Reviews

River Lane (Peterborough)

Peterborough is a city of two parts – the very old and the comparatively recent. Eastern Angles’ locally-based plays play their part in keeping it all together.

Ella Farrow and friends
Ella Farrow and friends

River Lane is by stage and radio playwright Tony Ramsay who grew up in Peterborough. His script flows between the early medieval period to the present day, though not consecutively. At its heart is the story of Kaye (Suzanne Tuck) and Tom (Paul Gooding), who we also meet as teenagers (Ella Farrow and Sam Makepeace-Beach) in the 1960s.

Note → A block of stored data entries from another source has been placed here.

We ran r2SCAN+rVV10 on the (103) face of ThCr2Si2-type SrCo2Si2 (space group I4/mmm) (spin-unpolarized) and found that its surface energy is 1.6 J/m².
When AlB2-type ZrB2 (space group P6/mmm) is calculated with r2SCAN+rVV10, the mean atomic volume is 10 Å^3/atom. As measured, it has a volume of 10.18 Å³/atom (diffraction).
We ran the study of a defect (r2SCAN, against HSE06's band edges, with one trapped carrier's self-interaction removed) on As on Se's site in CdZn3Se4 (space group P-43m) and found that its energy of formation of the defect with the Fermi energy at the gap centre, in the growth limit that favours it is 0.72 eV.
We ran r2SCAN+rVV10 on the (110) face of Zn3Al (space group I4/mmm) and found that its surface energy is 0.9 J/m².
When the (110) face of Heusler LiNi2Ge (space group Fm-3m) (spin-unpolarized) is calculated with r²SCAN, the workfunction is 4.0 eV.
When Tl3PO4 (space group P6_3) is calculated with r²SCAN, the elongation ratio of the Wulff shape is 1.85, the flatness of the Wulff construction is 1, the ⟨γ⟩_Wulff is 0.20 J/m², the formation energy at a particle size of 5 nm is -1.646 eV per atom and the sphericity Ψ of the equilibrium particle shape is 0.88.
When AlSi31 (space group I-43m) is calculated with r²SCAN, the crystallographic density D_x is 2.29 g/cm3, the decomposition energy (negative if stable) is 32 meV atom⁻¹, the cohesive energy (E_coh) is 4.60 eV per atom and the D(E_F) is 0.13 per eV per atom.
When LaOs2B2 (space group Fddd) is calculated with r2SCAN+rVV10, the crystallographic density D_x is 11.77 g/cm3, the decomposition energy (negative if stable) is -62 meV atom⁻¹, the cohesive energy (E_coh) is 7.30 eV per atom and the D(E_F) is 0.31 per eV per atom.
We ran HSE on Na7Lu8AgS16 (space group R-3m) and found that its calculated bandgap energy is 3.2 eV.
We ran r2SCAN, against HSE06's band edges on aluminum-site manganese in wurtzite AlN (space group P6_3mc) and found that its donor CTL below the CB minimum is 3.74 eV and its acceptor ionisation energy (E_A − E_V) is 2.72 eV.
We ran r²SCAN on MgCu26 (space group Fm-3m) and found that its incompressibility is 155 GPa.
When LiPtIn2 (space group Fm-3m) is calculated with r²SCAN, the net spin moment is 0.0 μ_B/atom.
When beta-MoB2 is calculated with r2SCAN+rVV10, the crystallographic density D_x is 7.16 g/cm3, the decomposition energy (negative if stable) is -55 meV atom⁻¹, the cohesive energy (E_coh) is 6.63 eV per atom and the D(E_F) is 0.31 per eV per atom. In the lab, it shows a density of 7.12 g/cm³ (rhomb). In the lab, MoB2 (hexagonal, P6/mmm) shows a cohesive energy of 6.55 eV per atom (atomization energy from thermochemical data at 298 K).
We ran r2SCAN+rVV10 on CaIr2Si2 (space group I4/mmm) and found that its net spin moment is 0.0 μ_B/atom.
We ran r²SCAN on Ca2Ir2Cd (space group Immm) and found that its mean atomic volume is 22 Å^3/atom.
When Y2Ir2Cd (space group Immm) is calculated with r²SCAN, the net spin moment is 0.0 μ_B/atom.
We ran r2SCAN+rVV10 on the (100) face of Ti3PbB (space group Pm-3m) and found that its surface energy is 1.9 J/m².
When the (100) face of gamma-Ni is calculated with r2SCAN+rVV10, the surface energy is 2.9 J/m². When Ni (fcc, Fm-3m) is measured, the mean surface energy is 2.27 J/m² (value for 0 K).
When LaSiBr (space group P-3m1) is calculated with r2SCAN+D4, the net spin moment is 0.0 μ_B/atom.
When ScAuAl (space group P-62c) is calculated with r²SCAN, the incompressibility is 113 GPa.
When the (112) face of D022 TaNi3 (space group I4/mmm) (spin-unpolarized) is calculated with r2SCAN+rVV10, the workfunction is 5.0 eV.
When the (110) face of LiRhIn2 (space group Fm-3m) is calculated with r²SCAN, the workfunction is 4.2 eV.
When the (110) face of orthorhombic RuB2 is calculated with r2SCAN+rVV10, the workfunction is 5.4 eV.
We ran r²SCAN on Mg26CoO27 (space group Fm-3m) (remark: the magnetic order is undecided) and found that its highest magnetic moment on any atom is 2.55 μ_B and its net magnetization is 0.07 T.
We ran r²SCAN on the (411) face of RuSi31 (space group I-43m) and found that its surface energy is 1.5 J/m².
When Ga27As26S (space group F-43m) is calculated with r²SCAN, the formation energy from the elements is -0.4 eV per atom.
When CuMg26O27 (space group I4/mmm) is calculated with HSE, the crystallographic density D_x is 3.74 g/cm3.
We ran r²SCAN on ScAu2 (space group I4/mmm) and found that its crystallographic density D_x is 13.27 g/cm3, its decomposition energy (negative if stable) is -94 meV atom⁻¹, its cohesive energy (E_coh) is 4.50 eV per atom and its D(E_F) is 0.34 per eV per atom.
We ran r2SCAN+rVV10 on Ti3PbC (space group Pm-3m) (spin-unpolarized) and found that its crystallographic density D_x is 7.86 g/cm3, its cohesive energy (E_coh) is 5.64 eV per atom and its D(E_F) is 0.816 per eV per atom.
We ran r2SCAN+rVV10 on Heusler Cu2ZrAl (space group Fm-3m) and found that its incompressibility is 145 GPa.
When MgOs3B4 (space group Cmcm) is calculated with r2SCAN+rVV10, the mean atomic volume is 10 Å^3/atom. Measurements on it find a volume of 10.53 Å³/atom (diffraction).
We ran r2SCANh on ordered Ga0.9375Al0.0625N (space group P3m1) and found that its net spin moment is 0.0 μ_B/atom.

Director Naomi Jones and her design team led by Nicky Bunch have sharp eyes for the manners as well as the fashions of this period and the sense of authenticity is spot-on. The boys discuss music, and girls; the girls discuss boys, clothes and music – not necessarily in that order. Acting almost as a Greek chorus are six people representing the ages of Peterborough.

They include a monk from the monastery which developed into the cathedral, an old man with a dog, a bright young Black girl and an amalgam of post-World War II spiv and nightspot doorman-bouncer (Dean Boyall).

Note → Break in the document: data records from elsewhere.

Task: estimate the HSE06 result for Hf2FeCoAl8 (space group I4/mmm).
Answer: volume per atom 15.4 Å³ per atom

Task: estimate the HSE06 result for rhombohedral In3GaAs3Sb (space group R3m).
Answer: calculated minimum direct energy gap 0.310 eV and hole eff. mass (directional harmonic avg.) 0.062 m_0

Q: What does vdW-DF3-opt2 give for cubic BaSc2Mg intermetallic (space group Fm-3m)?
A: The lowest optical-branch frequency at the BZ center (negative for an imaginary mode) is 99.25 cm^-1.

Q: What does PBEsol0 give for rhombohedral thorium osmium hydride ThOsH6 (space group R-3m) (pressurized to 2 GPa)?
A: The volume per atom is 8.2 Å³ per atom.

Q: What does PET-MAD-S 1.6 (machine-learned potential) give for NbRuAs (space group F-43m)?
A: The VRH shear modulus G is 62.96 GPa, the Hill-averaged Young's modulus is 168.4 GPa, the C11 is 243.7 GPa, the C12 is 136.6 GPa, the C44 is 70.14 GPa and the Hill-averaged Poisson ratio is 0.337.

Q: What does PET-MAD-S 1.6 (machine-learned potential) give for Cu3Au-type Ni3Sn (+1.5% equibiaxial strain in (001))?
A: The volume per atom is 12.7 Å³ per atom.
Experiment gives unstrained Ni3Sn (Pm-3m) a volume of 13.03 Å³/atom (diffraction).

Task: estimate the r2SCAN result for Sc2PbHfO6 (space group R3) (on the lattice of Sc2PbTiO6).
Answer: average nearest-neighbor distance ⟨d_NN⟩ 2.071 Å and average nearest-neighbor distance at the 6-coordinate Hf site 2.088 Å

Q: What does PET-OMat-S (machine-learned potential) give for tetragonal HfIr2Ga intermetallic (space group I4/mmm)?
A: The volume per atom is 15.9 Å³ per atom.

Q: What does HSE03 give for monoclinic Zn3CdO2S2 (space group C2)?
A: The volume per atom is 16.6 Å³ per atom.

Q: What does PBEsol give for Zr4Ge2CN (space group P-3m1) (on the lattice of Zr4Sn2CN)?
A: The density of states N(E) averaged over approximately E_F ± 0.2 eV is 0.393 states/eV per atom.

Q: What does PBEsol give for Hg3Ga3Sb2AsTe3 (space group Cm) (remark: doubtful: it relaxed to a cell whose proportions differ from the given one's by over 8%)?
A: The calculated bandgap is 0.00 eV.

Q: What does PBEsol give for monoclinic Mg3ZnS2Te2 (space group C2)?
A: The v_L (polycrystal) is 4.452 km/s, the aggregate shear-wave velocity V_S is 2.150 km/s and the Θ_D (elastic) is 241.9 K.

Q: What does GW (G₀W₀@PBEsol) give for tetragonal ZrO2?
A: The calculated minimum direct energy gap is 5.794 eV.
Measurements on ZrO2 (tetragonal, P42/nmc) find a smallest direct gap of 5.87 eV (film, nanostructure, 5 nm layers in Al2O3 nanolaminate, Al2O3 absorption subtracted, optical transmission and reflection).

Q: What does HSE06+D3(BJ) give for trigonal SnPt2S4Se2 (space group P3m1) (under uniaxial strain of +1.5% in the [1-100] direction)?
A: The calculated minimum direct energy gap is 1.441 eV, the strain energy is 2.173 meV atom⁻¹ and the σ (uniaxial, tension positive) is 2.407 GPa.

Task: estimate the PBEsol result for Hg3SSe2 (space group C2/c).
Answer: lowest optical-branch frequency at the BZ center (negative for an imaginary mode) -44.56 cm^-1

Task: estimate the HSE06 result for Sc3CoNiPt (space group I4/mmm).
Answer: magnetic moment per atom 0.20 μB per atom

Task: estimate the LDA result for C54 TiGe2.
Answer: lowest optical-branch frequency at the BZ center (negative for an imaginary mode) 92.80 cm^-1

Task: estimate the HSE06 result for Ba2PtO4 (space group Pbam).
Answer: calculated bandgap 2.32 eV

Q: What does PET-OMat-S (machine-learned potential) give for orthorhombic yttrium nickel tin germanide Y2Ni8SnGe (space group Immm)?
A: The volume per atom is 14.6 Å³ per atom.

Q: What does optB88-vdW give for rocksalt HfN?
A: The density of states N(E) averaged over approximately E_F ± 0.4 eV is 0.303 states/eV per atom and the Γ-point frequency of the computational cell's topmost phonon branch is 494.6 cm^-1.

Task: estimate the PBEsol result for tetragonal Sr2OTe (space group P4/nmm).
Answer: lowest optical-branch frequency at the BZ center (negative for an imaginary mode) 47.72 cm^-1, average κ_L at room temperature 3.944 W m⁻¹ K⁻¹, lattice thermal conductivity perpendicular to the c axis at room temperature 4.465 W m⁻¹ K⁻¹, lattice thermal conductivity parallel to c (300 K) 2.902 W m⁻¹ K⁻¹ and directionally averaged lattice thermal conductivity at room temperature without isotope scattering 3.992 W m⁻¹ K⁻¹

Task: estimate the PET-MAD-S 1.6 (machine-learned potential) result for orthorhombic In6AsSb5 (space group Pmm2).
Answer: lowest optical-branch frequency at the BZ center (negative for an imaginary mode) 33.02 cm^-1, average κ_L at room temperature 9.880 W m⁻¹ K⁻¹ and directionally averaged lattice thermal conductivity at room temperature without isotope scattering 9.914 W m⁻¹ K⁻¹

Q: What does r2SCAN give for cubic lead iron tungsten oxide Pb2FeWO6 (space group Fm-3m) (in the unit cell of Ba2FeWO6)?
A: The lowest optical-branch frequency at the BZ center (negative for an imaginary mode) is -111.2 cm^-1.

Task: estimate the r2SCAN result for β-SrBr2.
Answer: VRH shear modulus G 11.25 GPa, Hill-averaged Young's modulus 30.11 GPa, C11 63.49 GPa, C12 14.70 GPa, C44 6.30 GPa and Γ-point frequency of the computational cell's topmost phonon branch 136.6 cm^-1

Task: estimate the PBEsol result for tetragonal hafnium nickel silicide HfNi2Si2 (space group I4/mmm) (under uniaxial strain of -2% in the [001] direction).
Answer: density of states N(E) averaged over approximately E_F ± 0.2 eV 0.490 states/eV per atom, intraband plasma frequency ω_p (isotropic average) 5.497 eV, free-carrier plasma energy in the ab plane 4.861 eV, free-carrier plasma energy in the c direction 6.586 eV, direction-averaged ρλ 9.539 10⁻¹⁶ Ω m² and ρλ figure of merit for basal-plane transport 11.42 10⁻¹⁶ Ω m²

Q: What does r2SCAN give for Ti2VMoC4 (space group P2/m)?
A: The λ_ep is 0.688 and the electron MFP at room temperature is 3.283 nm.

Task: estimate the optPBE-vdW result for tetragonal NiBiIn4 intermetallic (space group P4/mmm).
Answer: calculated bandgap 0.00 eV

Task: estimate the PET-OMat-S (machine-learned potential) result for trigonal chromium titanium tungsten nitride CrTiWN3 (space group P3m1).
Answer: VRH shear modulus G 131.9 GPa, Hill-averaged Young's modulus 333.8 GPa, C11 488.2 GPa, C12 113.5 GPa, C13 86.82 GPa and C33 584.5 GPa

Q: What does vdW-DF give for hexagonal InGaSSe (space group P6_3mc) (remark: without LO-TO splitting)?
A: The highest optical phonon frequency at Γ is 279 cm^-1.

Task: estimate the PBEsol result for monoclinic Eu4Pt intermetallic (space group P2/m).
Answer: volume per atom 35.5 Å³ per atom

Q: What does r2SCAN give for trigonal francium rubidium silver telluride FrRbAg2Te2 (space group P-3m1)?
A: The volume per atom is 36.8 Å³ per atom.

Task: estimate the MACE-MPA-0 (machine-learned potential) result for tetragonal Mg3Ti4Al intermetallic (space group P4/mmm) (remark: doubtful: it relaxed to a cell whose proportions differ from the given one's by over 8%; without LO-TO splitting).
Answer: highest optical phonon frequency at Γ 294 cm^-1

Between them they comment on the action, as Kaye's wedding plans go awry, her subsequent on-the-rebound marriage ends in her husband's suicide and the older Tom, bemused in a city where few of the old landmarks remain, meets a recent Polish arrival Ania (Rebecca Owen-Fisher), finding himself drawn into an aspect of the community he never thought to encounter.

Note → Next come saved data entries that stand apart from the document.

Simulation summary

Calculations on gaseous MoO2(NMe2) (name: (dimethylamido)dioxomolybdenum) with binary-encounter-Bethe (BEB) theory on Hartree-Fock orbitals with an ωB97M-V threshold (remark: not checked against measurements; Hartree-Fock's electronic state may differ from DFT's) yield a total electron ionization cross section at 10 eV of 0.142 Å², a total electron ionization cross section at 12 eV of 0.393 Å², a total electron ionization cross section at 15 eV of 1.22 Å², a total electron ionization cross section at 20 eV of 3.81 Å², a total electron ionization cross section at 30 eV of 8.12 Å² and a total electron ionization cross section at 50 eV of 12.1 Å².
Calculations on gaseous IrMe(CO)4 (name: tetracarbonyl(methyl)iridium) with binary-encounter-Bethe (BEB) theory on Hartree-Fock orbitals with an ωB97M-V threshold (remark: not checked against measurements; Hartree-Fock's electronic state may differ from DFT's) yield a total electron ionization cross section at 10 eV of 0.325 Å², a total electron ionization cross section at 12 eV of 0.941 Å², a total electron ionization cross section at 15 eV of 2.26 Å², a total electron ionization cross section at 20 eV of 5.04 Å², a total electron ionization cross section at 30 eV of 10.8 Å² and a total electron ionization cross section at 50 eV of 16.2 Å².
With binary-encounter-Bethe (BEB) theory on Hartree-Fock orbitals with an ωB97M-V threshold, we obtain for gaseous W(O)Me (name: methyloxotungsten) (remark: not checked against measurements; Hartree-Fock's electronic state may differ from DFT's) a total electron ionization cross section at 10 eV of 0.221 Å², a total electron ionization cross section at 12 eV of 0.600 Å², a total electron ionization cross section at 15 eV of 1.54 Å², a total electron ionization cross section at 20 eV of 3.67 Å², a total electron ionization cross section at 30 eV of 6.45 Å² and a total electron ionization cross section at 50 eV of 8.65 Å².
Calculations on gaseous TeCl(SMe) (name: chloro(methanethiolato)tellurium) with binary-encounter-Bethe (BEB) theory on Hartree-Fock orbitals with an ωB97M-V threshold (remark: not checked against measurements) yield a total electron ionization cross section at 10 eV of 0.409 Å², a total electron ionization cross section at 12 eV of 1.33 Å², a total electron ionization cross section at 15 eV of 3.31 Å², a total electron ionization cross section at 20 eV of 6.78 Å², a total electron ionization cross section at 30 eV of 11.2 Å² and a total electron ionization cross section at 50 eV of 14.2 Å².
Calculations on gaseous SiHFI2 (name: fluorodiiodosilane) with binary-encounter-Bethe (BEB) theory on Hartree-Fock orbitals with an ωB97M-V threshold (remark: not checked against measurements) yield a total electron ionization cross section at 10 eV of 0.0401 Å², a total electron ionization cross section at 12 eV of 0.990 Å², a total electron ionization cross section at 15 eV of 3.31 Å², a total electron ionization cross section at 20 eV of 6.61 Å², a total electron ionization cross section at 30 eV of 10.7 Å² and a total electron ionization cross section at 50 eV of 13.3 Å².
With binary-encounter-Bethe (BEB) theory on Hartree-Fock orbitals with an ωB97M-V threshold, we obtain for gaseous SiHClI2 (name: chlorodiiodosilane) (remark: not checked against measurements) a total electron ionization cross section at 10 eV of 0.0644 Å², a total electron ionization cross section at 12 eV of 1.09 Å², a total electron ionization cross section at 15 eV of 3.71 Å², a total electron ionization cross section at 20 eV of 7.94 Å², a total electron ionization cross section at 30 eV of 12.9 Å² and a total electron ionization cross section at 50 eV of 16.0 Å².
Calculations on gaseous Mo(PF3)5 (name: pentakis(trifluorophosphine)molybdenum) with binary-encounter-Bethe (BEB) theory on Hartree-Fock orbitals with an ωB97M-V threshold (remark: not checked against measurements; Hartree-Fock's electronic state may differ from DFT's) yield a total electron ionization cross section at 10 eV of 0.430 Å², a total electron ionization cross section at 12 eV of 1.32 Å², a total electron ionization cross section at 15 eV of 2.58 Å², a total electron ionization cross section at 20 eV of 5.17 Å², a total electron ionization cross section at 30 eV of 13.3 Å² and a total electron ionization cross section at 50 eV of 22.9 Å².
With binary-encounter-Bethe (BEB) theory on Hartree-Fock orbitals with an ωB97M-V threshold, we obtain for gaseous CoS (name: cobalt monosulfide) (remark: not checked against measurements; Hartree-Fock's electronic state may differ from DFT's) a total electron ionization cross section at 10 eV of 0.250 Å², a total electron ionization cross section at 12 eV of 0.830 Å², a total electron ionization cross section at 15 eV of 2.02 Å², a total electron ionization cross section at 20 eV of 3.54 Å², a total electron ionization cross section at 30 eV of 5.38 Å² and a total electron ionization cross section at 50 eV of 6.63 Å².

River Lane is one climax for the Forty Years On project which has involved Eastern Angles since 2008 when the Arts Council made funding to the company partly dependent on regular work in the city. It complements Parkway Dreams which last year took the new town development of 1968 for its theme. What will be the next play?

River Lane runs at Unit 23, Serpentine Shopping Centre, Peterborough until 18 May.